Thursday, October 2, 2014

Window on Eurasia: Duma Deputies Want to Block Media Outlets from Doing Stories Outside Their Stated Purpose


Paul Goble

 

            Staunton, October 2 – There are many ways to destroy media freedom, but members of the Russian Duma have come up with a new one that may prove far more insidious than anyone may now imagine: They are calling for legislation that would preclude media outlets from carrying stories about subjects not defined as part of their focus.

 

            If this measure were to be adopted, sports magazines couldn’t cover political issues, and religious magazines couldn’t have stories about anything but religion, bans that would seriously restrict coverage of many issues and render a large number of Russian media outlets distinctly less interesting than they are now.

 

            When media outlets are given their licenses, Vadim Dengin, an LDPR deputy says, they define the focus of their coverage, but many of them then cover whatever they want to.
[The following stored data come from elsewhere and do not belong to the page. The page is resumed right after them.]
Simulation summary

Task: estimate the DFT (PBE) result for a neutral As vacancy (next to 2 Al and 2 In) in In3Al3As5Sb (Cm) (36-atom cell).
Answer: average outward displacement of the defect's nearest neighbors -0.153 Å and greatest distance moved by any host atom 0.546 Å

Task: estimate the DFT (PBEsol) result for a neutral Al vacancy (site 2 of 2) in InAl2P3 (P3m1) (24-atom cell) (remark: doubtful).
Answer: average outward displacement of the defect's nearest neighbors -0.061 Å

Q: What does r2SCAN+D3(BJ) give for the $\mathrm{Va_{Cl}}^{0}$ defect in rhombohedral CdCl$_{2}$ (R$\bar{3}$m, rhombohedral) (simulation box of 48 atoms)?
A: The average outward displacement of the defect's nearest neighbors is -0.157 Å and the greatest distance moved by any host atom is 0.168 Å.

Task: estimate the DFT (PBEsol) result for the $\mathrm{Va_{Sc}}^{0}$ defect in rock-salt ScN (simulation box of 32 atoms).
Answer: average outward displacement of the defect's nearest neighbors 0.124 Å and greatest distance moved by any host atom 0.124 Å

Task: estimate the DFT (PBEsol) result for a neutral Ga-on-P antisite in GaAlP2 (P-4m2) (32-atom cell).
Answer: average outward displacement of the defect's nearest neighbors 0.080 Å and greatest distance moved by any host atom 0.121 Å

Q: What does DFT (PBE) give for the $\mathrm{Va_{Cu}}^{0}$ defect in trigonal ScCu$_{2}$GaO$_{4}$ (P$\bar{3}$m1, trigonal) (simulation box of 32 atoms)?
A: The average outward displacement of the defect's nearest neighbors is 0.088 Å and the greatest distance moved by any host atom is 0.103 Å.

Q: What does r2SCAN+D3(BJ) give for the $\mathrm{Se_{Bi}}^{0}$ defect (site 1 of 4) in monoclinic ordered Bi$_{2}$Se$_{1.5}$Te$_{1.5}$ (Cm, monoclinic) (simulation box of 30 atoms)?
A: The average outward displacement of the defect's nearest neighbors is -0.027 Å and the greatest distance moved by any host atom is 0.281 Å.

Task: estimate the rev-vdW-DF2 result for the $\mathrm{Te_{S}}^{0}$ defect in hexagonal ordered W$_{0.5}$Mo$_{0.5}$STe (P$\bar{6}$m2, hexagonal) (simulation box of 24 atoms).
Answer: average outward displacement of the defect's nearest neighbors 0.082 Å and greatest distance moved by any host atom 0.086 Å

Task: estimate the DFT (PBE) result for the $\mathrm{Va_{Ge}}^{0}$ defect in rhombohedral ordered RuGe$_{0.25}$Si$_{0.75}$ (R3, rhombohedral) (simulation box of 32 atoms).
Answer: average outward displacement of the defect's nearest neighbors -0.068 Å and greatest distance moved by any host atom 0.138 Å

Q: What does DFT (PBEsol) give for a neutral Co-on-Ni antisite in Ta2CoNiSi2 (R3m) (24-atom cell)?
A: The average outward displacement of the defect's nearest neighbors is -0.016 Å and the greatest distance moved by any host atom is 0.023 Å.

Task: estimate the DFT (PBE) result for the $\mathrm{Ge_{C}}^{0}$ defect in trigonal Ge$_{2}$SiC (P3m1, trigonal) (simulation box of 36 atoms).
Answer: average outward displacement of the defect's nearest neighbors 0.308 Å and greatest distance moved by any host atom 0.329 Å

Task: estimate the r2SCAN meta-GGA result for a neutral Hg-on-Zn antisite in HgZnTe2 (P63mc) (32-atom cell).
Answer: average outward displacement of the defect's nearest neighbors 0.135 Å and greatest distance moved by any host atom 0.170 Å

Q: What does DFT (PBE) give for the $\mathrm{Va_{I}}^{0}$ defect in hexagonal LiIO$_{3}$ (simulation box of 30 atoms)?
A: The average outward displacement of the defect's nearest neighbors is -0.597 Å and the greatest distance moved by any host atom is 1.660 Å.

Q: What does PBE+D3(BJ) give for a neutral Te-on-W antisite (next to 2 Mo and 6 Te) in W2Mo2SeTe7 (Pm) (24-atom cell)?
A: The average outward displacement of the defect's nearest neighbors is 0.215 Å and the greatest distance moved by any host atom is 0.573 Å.

Task: estimate the PBE+D3(BJ) result for a neutral Nb-on-W antisite (site 1 of 2) in TaNbW2Se8 (Pmm2) (24-atom cell).
Answer: average outward displacement of the defect's nearest neighbors 0.029 Å and greatest distance moved by any host atom 0.029 Å

Task: estimate the r2SCAN meta-GGA result for a neutral Nb vacancy (site 5 of 5) in Nb5C2N3 (Cm) (30-atom cell).
Answer: average outward displacement of the defect's nearest neighbors 0.163 Å and greatest distance moved by any host atom 0.198 Å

Simulation summary

formula	case	functional	remark	result
hcp Ru(11-20) under a thin melt-quenched TaN layer	layer of 45 atoms per nm², mean of 2 samples, 80 Å² surface cell	r2SCAN + Boltzmann transport	this method missed its lab check; a learned potential made the layer	diffuseness 1 - p of electron scattering (share of drift momentum lost, 0 if specular) 0.721; added resistivity times thickness per surface of a thick film (averaged over current directions) 5.55 μΩ cm nm; added resistivity times thickness per surface of a thick film (current along [0001]) 3.11 μΩ cm nm; added resistivity times thickness per surface of a thick film (current along [1-100]) 7.99 μΩ cm nm
L12 Al3Lu(111) under a thin melt-quenched TiN layer	layer areal density 43 atoms/nm², average of 2 samples, 120 Å² in-plane cell	r2SCAN + Boltzmann transport	this method missed its lab check on pure metals; a learned potential made the layer; so thin a layer can crystallize, which makes the result depend on the cell	diffuseness 1 - p of electron scattering (share of drift momentum lost, 0 if specular) 0.817; added resistivity times thickness per surface of a thick film 17.93 μΩ cm nm
Si-terminated fluorite CoSi2(111) roughened by 0.75 monolayer of its own atoms on random lattice sites	mean of 2 samples, cut with its top layer 0.77 Å above the next (Co) layer, 147 Å² surface cell	PBEsol + Boltzmann transport	the same calculation in r2SCAN missed its lab check on pure metals	diffuseness 1 - p of electron scattering (share of drift momentum lost, 0 if specular) 0.791; added resistivity times thickness per surface of a thick film 14.69 μΩ cm nm
Mo/Si-terminated A15 Mo3Si(100) with a flat, clean surface	95 Å² surface supercell	r2SCAN + Boltzmann transport	this method missed its lab check on pure metals	diffuseness 1 - p of electron scattering (share of drift momentum lost, 0 if specular) 0.107; added resistivity times thickness per surface of a thick film (averaged over current directions) 2.14 μΩ cm nm; added resistivity times thickness per surface of a thick film (current along the less resistive of two perpendicular surface axes) 1.82 μΩ cm nm; added resistivity times thickness per surface of a thick film (current along the more resistive of two perpendicular surface axes) 2.46 μΩ cm nm; diffuseness 1 - p of electron scattering (share of drift momentum lost, 0 if specular) (before relaxation) 0.123; added resistivity times thickness per surface of a thick film (if it were fully diffuse) 19.95 μΩ cm nm
fcc Cu(110) roughened by 0.5 monolayer of its own atoms on random lattice sites	mean of 2 samples, 108 Å² surface cell	r2SCAN + Boltzmann transport	this method missed its lab check	diffuseness 1 - p of electron scattering (share of drift momentum lost, 0 if specular) 0.329; added resistivity times thickness per surface of a thick film (averaged over current directions) 4.33 μΩ cm nm; added resistivity times thickness per surface of a thick film (current along [1-10]) 4.15 μΩ cm nm; added resistivity times thickness per surface of a thick film (current along [001]) 4.50 μΩ cm nm
(110) surface of CsCl-type NiAl after random deposition of 7.5 F atoms per nm² and annealing	configurational average (2 samples), supercell area A = 93 Å²	PBEsol + Boltzmann transport	the same calculation in r2SCAN missed its lab check on pure metals	diffuseness 1 - p of electron scattering (share of drift momentum lost, 0 if specular) 0.728; added resistivity times thickness per surface of a thick film (averaged over current directions) 10.03 μΩ cm nm; added resistivity times thickness per surface of a thick film (current along [001]) 7.26 μΩ cm nm; added resistivity times thickness per surface of a thick film (current along [1-10]) 12.81 μΩ cm nm
CsCl-type OsAl(110) with one adsorbed C atom per cell	102 Å² surface cell	PBEsol + spin-orbit coupling + Boltzmann transport	the same calculation in r2SCAN missed its lab check on pure metals; the bare face reconstructs in this cell	diffuseness 1 - p of electron scattering (share of drift momentum lost, 0 if specular) 0.564; added resistivity times thickness per surface of a thick film (averaged over current directions) 6.56 μΩ cm nm; added resistivity times thickness per surface of a thick film (current along [001]) 4.75 μΩ cm nm; added resistivity times thickness per surface of a thick film (current along [1-10]) 8.35 μΩ cm nm; diffuse-scattering cross-section per defect 9.2 Å²; rise in resistivity times thickness over the clean surface's, scaled to one defect per nm² 1.06 μΩ cm nm
C54 TiSi2(001) with 8.3 C atoms per nm², deposited at random and annealed	mean of 2 samples, 157 Å² surface cell, with a the shortest axis and c the longest	PBEsol + Boltzmann transport	the same calculation in r2SCAN missed its lab check on pure metals; the bare face reconstructs in this cell	diffuseness 1 - p of electron scattering (share of drift momentum lost, 0 if specular) 0.812; added resistivity times thickness per surface of a thick film (averaged over current directions) 13.40 μΩ cm nm; added resistivity times thickness per surface of a thick film (current along [100]) 14.68 μΩ cm nm; added resistivity times thickness per surface of a thick film (current along [010]) 12.11 μΩ cm nm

DFT results

harmonic transition-state theory on r²SCAN+rVV10//rev-vdW-DF2 gives the reaction Ir(cyclo[CCHCHCHCH])(cod)* → Ir(cod)* + cyclo[CCHCHCHCH]* on Ir(111) (cod: 1,5-cyclooctadiene) (remark: the same calculation in rev-vdW-DF2 missed its lab check on barriers; the saddle has no imaginary mode on a rigid slab) a lg(k$_{fwd}$/s⁻¹) at 200 °C of 6.4, a lg(k$_{fwd}$/s⁻¹) at 300 °C of 7.7, a lg(k$_{fwd}$/s⁻¹) at 400 °C of 8.5 and a log10 k$_{b}$ (s⁻¹ per site, unit coverages) at 300 °C of 11.2. HSE06-D3(BJ)//r²SCAN+rVV10 predicts that the etch step PF3(g) → F (on 2 Zn) + PF2 (on 1 O and 1 Zn) (PF3 breaking its P-F bond) on bare WZ ZnO (10-10) surface (1.34 nm² cell) (remark: not checked against measurements; the path starts from an adduct; the saddle covers only a later part of the step) has a barrier height above the first point on the reaction path of 0.07 eV and an E(TS) − E(separated reactants) of -1.48 eV. PBE0-D3(BJ) gives the gas-phase reaction Ge(OiPr)4 + HF → GeF(OiPr)3 + iPrOH (remark: not checked against measurements; the barrier from the reactants' complex may be much higher) an enthalpy of activation at 298 K (one step, relative to separated reactants) of 21.3 kJ mol⁻¹ and an entropy of the transition state relative to the separated reactants at 298 K and 1 bar, single step of -140 J/(mol K). rev-vdW-DF2 predicts that CH2CHCCH adsorbed on Al/Co-terminated CoAl(110) has a smallest bond length between C of the adsorbate and Co of the surface of 1.94 angstrom, a smallest bond length between C of the adsorbate and Al of the surface of 2.15 angstrom, a smallest bond length between H of the adsorbate and Co of the surface of 1.78 angstrom, a r$_{max}$(C–H), adsorbate-internal bonds of 1.16 angstrom and a longest C–C bond in the adsorbed species of 1.45 angstrom. r²SCAN gives an O atom (bonded to 2 Ga and 1 Zn; 3.38 Å from the defect) at an O vacancy holding one H (charge +1; as H on metal; the missing O was bonded to 1 Ga and 3 Zn; nearest metals Ga at 1.9 Å, Zn at 2.1 Å, Zn at 2.7 Å, Zn at 3.3 Å and Zn at 3.4 Å) in low-density a-InGaZnO$_{4}$ model with ρ = 5.53 g·cm⁻³ (remark: not checked against measurements; a learned potential made the glass; without the cell's charged background, about 0.2 eV higher per unit of positive charge; with the core hole its sign may differ) an initial-state O 1s core-level binding energy shift relative to the O average in the defect-free film of 0.27 eV and an initial-state O 1s core-level shift (CLS) from the same atom's binding energy in the pristine structure of 0.14 eV. ωB97X-V predicts that the homogeneous gas reaction of Ni(PF$_{3}$)$_{3}$ with N$_{2}$O yielding NiO(PF$_{3}$)$_{3}$ and N$_{2}$ by transfer of an oxygen atom (remark: a species has a lower, rearranged form; a species is a high-lying triplet, not what would really form) has a length of the newly formed Ni–O bond in the first product of 1.69 angstrom, a Ni–O Mayer bond order in the first product (new bond) of 1.47 and a Ni Hirshfeld charge (first product) of -0.09 e. r²SCAN+rVV10 predicts that the reaction O-SiMe3* + O3 → O-SiMe2(OOOMe)* (oxidant's insertion; following O-H* + SiMe3(NMe2) → O-SiMe3* + HNMe2; the grafted Si is bonded to one O of the surface) on α-cristobalite SiO$_{2}$(101) with 4.9 single Si-OH groups per nm² (1.63 nm² cell) has a Si-O bond length of the newly formed bond in the product of 1.69 angstrom and a C-O bond length of the newly formed bond in the product of 1.43 angstrom. rev-vdW-DF2 gives the reaction H$_{2}$O* + Cl* → HCl* + OH* on the Ni(111) surface (remark: not checked against measurements) a ΔE$_{r}$ (each adsorbed species calculated separately) of 1.22 eV. r²SCAN-D4//ωB97X-D3(BJ) gives the reactant complex of the gas-phase oxidative addition Ir(EtCp) + H2O → IrH(EtCp)(OH) (triplet) (remark: not checked against measurements; strong spin-orbit coupling is left out) a ΔH_298 with respect to the isolated reactants of -89.2 kJ mol⁻¹. transition-state theory on rev-vdW-DF2//r²SCAN+rVV10 gives tetrakis(dimethylamido)hafnium adsorbed on a full inhibitor layer of aniline (bound by aniline + OH* → C6H6N* + H2O; 4.2 per nm²) on OH-terminated amorphous HfO$_{2}$ (6.7 OH nm⁻²) (1.19 nm² cell, gas at 10 Pa) (remark: not checked against measurements; one patch of a glass that a learned potential made; with estimated vibrations) a log10 of the equilibrium fractional coverage by the intact molecule at 250 °C, ignoring reactions of -10.0. PBEsol + Boltzmann transport with a constant mean free path gives KCu2Se2 (I4/mmm) (r2SCAN structure) (remark: not checked against measurements) a [ρ(B) − ρ(0)]/ρ(0) (orbital, B ⊥ J, mean of three axes, Bλ = 100 T nm) of 1.0 %, a [ρ(B) − ρ(0)]/ρ(0) (orbital, B ⊥ J, mean of three axes, Bλ = 1000 T nm) of 43 %, an ordinary (orbital) longitudinal magnetoresistance averaged over three axes at a field–mean-free-path product of 100 T nm of 0.32 % and an ordinary (orbital) longitudinal magnetoresistance averaged over three axes at a field–mean-free-path product of 1000 T nm of 5.2 %. detailed balance with unit sticking on r²SCAN+rVV10//rev-vdW-DF2 gives CH3NHCH2CH2N(CH3)CH3 adsorbed on Ni/Si-terminated NiSi(111) (remark: the same calculation in rev-vdW-DF2 missed its lab check on binding energies) a desorption rate constant at 200 °C, log10(k/s⁻¹) of -1.6, a desorption rate constant at 300 °C, log10(k/s⁻¹) of 2.1 and a desorption rate constant at 400 °C, log10(k/s⁻¹) of 4.7.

As a result, he says, Russian media law should be amended so that they cannot do so (znak.com/moscow/articles/01-10-20-33/103023.html and slon.ru/fast/russia/v-gosdume-predlozhili-zapretit-smi-osveshchat-neprofilnye-temy-1165563.xhtml).

 

            Dengin said that he “considers it abnormal in an era of information war when a massed information attack on the country is going on that people who specialize on entertainment media” don’t keep to their stated purpose but act as social-political media are supposed to do and cover broader topics.

 

            Not surprisingly, journalists said that such an approach would not work very well because no media outlet can define with exactitude what it will cover. One of them with whom Znak.com spoke, Oleg Kashin, said he assumes that any such law, if adopted, would be applied in a highly selective and repressive manner.

 

            Thus, Kashin suggested, the authorities would use it only if they didn’t like a particular article.  For example, he said, if “Esquire” were to publish something critical of the powers that be, then “the government would remember that this is a journal about male fashion and not a social-political one.”

 

            In speaking about his proposal, the LDPR deputy made reference to Hearst Shkulev Media, which publishes “Elle,” “Maxim,” “Psychologies,” “Schastlivyye roditeli,” and “Woman’s Day,” likely because its head had given an interview to Slon.ru in which he criticized Dengin himself (slon.ru/russia/viktor_shkulev-1161348.xhtml).

 

            Lest anyone think that the Russian parliament will ignore such a proposal, it is worth pointing out that Deputy Dengin was one of the co-authors of the law prohibiting foreigners from owning more than 20 percent of the capital of Russian media, a law that was adopted by the Duma on third reading on September 26.